Peacemaker Premiere Easter Egg Pays Tribute to Character's Origin

Last week's Peacemaker premiere dropped three episodes of the new DC series on audiences, giving a glimpse into the world of Christopher Smith, the unhinged antihero originated by John Cena in James Gunn's The Suicide Squad last year.  The show's second episode, though, featured a fun little Easter egg that pays tribute to the character's comic book roots going all the way back to his earliest appearances. Created by writer Joe Gill and artist Pat Boyette, the character first appeared in Fightin' #5 in 1966, from publisher Charlton Comics, the home of a number of superheroes still remembered by fans today.

That's in part because Charlton's library of characters was bought up by DC in the 1980s, and incorporated into the larger DC Universe around the time of Crisis on Infinite Earths. That means a number of Charlton characters, including Peacemaker and Blue Beetle, have been hanging around the DC multiverse in various forms in the time since.

So when you see police cars in the second episode of Peacemaker emblazoned with the name "Charlton County," it's a nice little nod to the character's pre-DC roots.

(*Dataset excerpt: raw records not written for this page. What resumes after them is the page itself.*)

Relaxed structures: MoRu3

In MoRu3, every Ru atom was replaced by Co or Cu. Each began in the structure of MoRu3, and the atoms and the lattice relaxed within its symmetry.

MoCo3 (P-6m2), spin-polarized, relaxed in PBE (Quantum ESPRESSO):
{"group": "P-6m2", "cell": {"a": 2.611, "c": 8.261}, "sites": [["Co", "1b", 0, 0, 0.5], ["Co", "2h", "1/3", "2/3", 0.264], ["Mo", "1a", 0, 0, 0]]}

MoCu3 (P-6m2), unstable to distortion according to a learned potential, relaxed in PBE (Quantum ESPRESSO) (doubtful):
{"group": "P-6m2", "cell": {"a": 2.642, "c": 8.686}, "sites": [["Cu", "1b", 0, 0, 0.5], ["Cu", "2h", "1/3", "2/3", 0.2611], ["Mo", "1a", 0, 0, 0]]}

MoCo3 (P-6m2), held on the lattice of MoRu3, spin-polarized, relaxed in PBE (Quantum ESPRESSO):
{"group": "P-6m2", "cell": {"a": 2.744, "c": 8.74}, "sites": [["Co", "1b", 0, 0, 0.5], ["Co", "2h", "1/3", "2/3", 0.2638], ["Mo", "1a", 0, 0, 0]]}
Relaxed crystal structures

CsBaCo4As4 (Cmmm), relaxed in r2SCAN:
{"group": "Cmmm", "cell": {"a": 5.449, "b": 13.545, "c": 5.588}, "sites": [["Cs", "2a", 0, 0, 0], ["Ba", "2c", 0.5, 0, 0.5], ["Co", "8m", 0.25, 0.25, 0.2515], ["As", "4i", 0, 0.34, 0], ["As", "4j", 0, 0.1581, 0.5]]}

Li2BaMn2As3 (Cmc21), relaxed in r2SCAN:
{"group": "Cmc2_1", "cell": {"a": 4.339, "b": 13.55, "c": 11.975}, "sites": [["Ba", "4a", 0, 0.8075, 0.25], ["Mn", "4a", 0, 0.552, 0.1289], ["Mn", "4a", 0, 0.1598, 0.4478], ["Li", "4a", 0, 0.519, 0.3699], ["Li", "4a", 0, 0.1859, 0.0535], ["As", "4a", 0, 0.3796, 0.0505], ["As", "4a", 0, 0.345, 0.4539], ["As", "4a", 0, 0.0888, 0.2473]]}

Li2BaMn2As3 (P-4m2), relaxed in r2SCAN:
{"group": "P-4m2", "cell": {"a": 4.249, "c": 9.505}, "sites": [["Ba", "1d", 0, 0, 0.5], ["Mn", "2g", 0, 0.5, 0.1601], ["Li", "2g", 0, 0.5, 0.8404], ["As", "1a", 0, 0, 0], ["As", "2f", 0.5, 0.5, 0.3067]]}

BaMn2Cu2As3 (P-4m2), relaxed in r2SCAN:
{"group": "P-4m2", "cell": {"a": 4.099, "c": 9.598}, "sites": [["Ba", "1d", 0, 0, 0.5], ["Mn", "2g", 0, 0.5, 0.1527], ["Cu", "2g", 0, 0.5, 0.8397], ["As", "1a", 0, 0, 0], ["As", "2f", 0.5, 0.5, 0.3015]]}

BaMn2Ni2As3 (P-4m2), relaxed in r2SCAN:
{"group": "P-4m2", "cell": {"a": 4.035, "c": 9.42}, "sites": [["Ba", "1d", 0, 0, 0.5], ["Mn", "2g", 0, 0.5, 0.1494], ["Ni", "2g", 0, 0.5, 0.8488], ["As", "1a", 0, 0, 0], ["As", "2f", 0.5, 0.5, 0.2946]]}

BaMn2Ni2As3 (Cmc21), relaxed in r2SCAN:
{"group": "Cmc2_1", "cell": {"a": 4.138, "b": 12.486, "c": 11.826}, "sites": [["Ba", "4a", 0, 0.8207, 0.25], ["Mn", "4a", 0, 0.5397, 0.1387], ["Mn", "4a", 0, 0.1801, 0.4397], ["Ni", "4a", 0, 0.5522, 0.3554], ["Ni", "4a", 0, 0.1682, 0.0561], ["As", "4a", 0, 0.3604, 0.0382], ["As", "4a", 0, 0.3789, 0.455], ["As", "4a", 0, 0.0968, 0.2491]]}

LiBaMn2As3 (Pmm2), relaxed in r2SCAN:
{"group": "Pmm2", "cell": {"a": 4.244, "b": 4.255, "c": 8.95}, "sites": [["Ba", "1a", 0, 0, 0.512], ["Mn", "1b", 0, 0.5, 0.157], ["Mn", "1c", 0.5, 0, 0.8436], ["Li", "1c", 0.5, 0, 0.1648], ["As", "1a", 0, 0, -0.0023], ["As", "1d", 0.5, 0.5, 0.316], ["As", "1d", 0.5, 0.5, 0.7047]]}

Li3Ba2Mn3As5 (I-4m2), relaxed in r2SCAN:
{"group": "I-4m2", "cell": {"a": 4.255, "c": 31.606}, "sites": [["Ba", "4e", 0, 0, 0.1499], ["Mn", "4f", 0, 0.5, 0.0481], ["Mn", "2d", 0, 0.5, 0.75], ["Li", "4f", 0, 0.5, 0.952], ["Li", "2c", 0, 0.5, 0.25], ["As", "2a", 0, 0, 0], ["As", "4e", 0, 0, 0.4077], ["As", "4e", 0, 0, 0.2932]]}

LiBaMnAs2 (I-4m2), relaxed in r2SCAN:
{"group": "I-4m2", "cell": {"a": 4.294, "c": 12.406}, "sites": [["Ba", "2a", 0, 0, 0], ["Mn", "2c", 0, 0.5, 0.25], ["Li", "2d", 0, 0.5, 0.75], ["As", "4e", 0, 0, 0.3587]]}

Relaxed point defects in Mo5N9Ta (Cm)

Each is one defect in a periodic cell, named by the atoms that it adds and removes. Nearby atoms may have rearranged, and its site needn't be the most stable one. Unless it was free, the lattice is the bulk crystal's, which may come from another functional.

One N vacancy (Mo30N53Ta6), relaxed in r2SCAN:
89
Lattice="0 8.6074 0 -7.5009 -4.3037 0.0013 -15.0584 -17.2148 15.4298" pbc="T T T"
Mo -5.04 0 0.004
Mo -0.022 0 0
Mo -5.028 -2.827 0.096
Mo -2.509 -1.457 0.12
Mo -7.503 -1.439 0.127
Mo -7.503 1.439 0.127
Mo -2.509 1.457 0.12
Mo -5.028 2.827 0.096
N -6.677 -2.935 1.309
N -4.218 -1.389 1.313
N -6.613 0 1.346
N -1.604 0 1.342
N -4.218 1.389 1.313
N -6.677 2.935 1.309
N -1.769 2.955 1.323
N -1.769 5.652 1.323
Ta -7.479 -4.304 2.812
Ta -4.969 0 2.821
Ta -9.799 0 2.887
N -10.736 -7.198 4.01
N -8.258 -5.725 4.026
N -10.853 -4.304 4.02
N -5.854 -4.304 4.024
N -8.258 -2.882 4.026
N -10.736 -1.409 4.01
N -5.757 -1.424 4.025
N -5.757 1.424 4.025
N -8.302 0 4.051
Mo -11.663 -8.607 5.197
Mo -9.172 -4.304 5.206
Mo -6.641 0 5.227
Mo -11.614 -5.765 5.324
Mo -6.614 -5.761 5.332
Mo -11.614 -2.843 5.324
Mo -6.614 -2.846 5.332
Mo -9.111 -7.14 5.353
Mo -9.111 -1.467 5.353
N -13.241 -8.607 6.525
N -10.838 -7.25 6.514
N -13.327 -5.67 6.528
N -8.337 -5.659 6.522
N -10.751 -4.304 6.524
N -13.327 -2.938 6.528
N -8.337 -2.948 6.522
N -10.838 -1.357 6.514
N -8.24 0 6.54
Ta -11.664 -8.607 8.003
Ta -14.154 -4.304 8.011
Ta -9.164 -4.304 8.006
N -14.97 -11.489 9.218
N -12.472 -10.03 9.217
N -15.06 -8.607 9.231
N -10.06 -8.607 9.234
N -12.472 -7.185 9.217
N -14.97 -5.726 9.218
N -9.972 -5.726 9.216
N -12.557 -4.304 9.238
N -9.972 -2.882 9.216
Mo -15.872 -12.911 10.413
Mo -13.374 -8.607 10.415
Mo -10.873 -4.304 10.414
Mo -13.335 -11.457 10.528
Mo -15.833 -10.061 10.526
Mo -10.836 -10.062 10.525
Mo -15.833 -7.154 10.526
Mo -10.836 -7.153 10.525
Mo -13.335 -5.758 10.528
N -17.553 -15.857 11.726
N -15.052 -14.271 11.726
N -17.455 -12.911 11.738
N -12.458 -12.911 11.737
N -15.052 -11.551 11.726
N -17.553 -9.965 11.726
N -12.545 -9.967 11.725
N -14.957 -8.607 11.726
N -12.545 -7.248 11.725
Mo -18.377 -17.215 13.115
Mo -15.888 -12.911 13.11
Mo -13.354 -8.607 13.134
N -19.203 -18.645 14.232
N -19.203 -15.785 14.232
N -14.195 -15.772 14.228
N -14.195 -10.05 14.228
N -16.774 -17.215 14.275
N -16.698 -14.333 14.252
N -19.271 -12.911 14.302
N -14.273 -12.911 14.268
N -16.698 -11.489 14.252
Mo -17.606 -12.911 15.416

Ironically, the most famous story involving Charlton characters was told after Charlton folded, and doesn't feature Charlton characters at all, per se.

That's because Blue Beetle, Captain Atom, Nightshade, Peacemaker, The Question, and Thunderbolt were the basis for the characters of Nite-Owl, Dr. Manhattan, Silk Spectre, The Comedian, Rorschach, and Ozymandias in Alan Moore and Dave Gibbons's Watchmen. Originally pitched as the story that would introduce the Charlton characters to the DC Universe, the story goes that DC saw Watchmen's potential to be a great stand-alone story, but did not want to immediately kill or radically change all of these characters they had just bought.

So, Watchmen became a standalone story with similar characters slotted into the roles of the Charlton heroes, and the Charlton characters debuted in less prestigious places around the DCU. That history was commented upon, in a strange way, when Rick Flag's dying words in The Suicide Squad – "Peacemaker -- what a joke" -- echoed The Comedian's "life's a joke" monologue in Watchmen.

Peacemaker has been a fixture in various iterations of the Suicide Squad, but beyond him, the most prominent Charlton character is Blue Beetle. Throuh various iterations over the years, Beetle has played significant roles in the DC Universe for years, including serving as a member of the Justice League during its critically-acclaimed run in the late '80s and early '90s.

Peacemaker is currently available on HBO Max.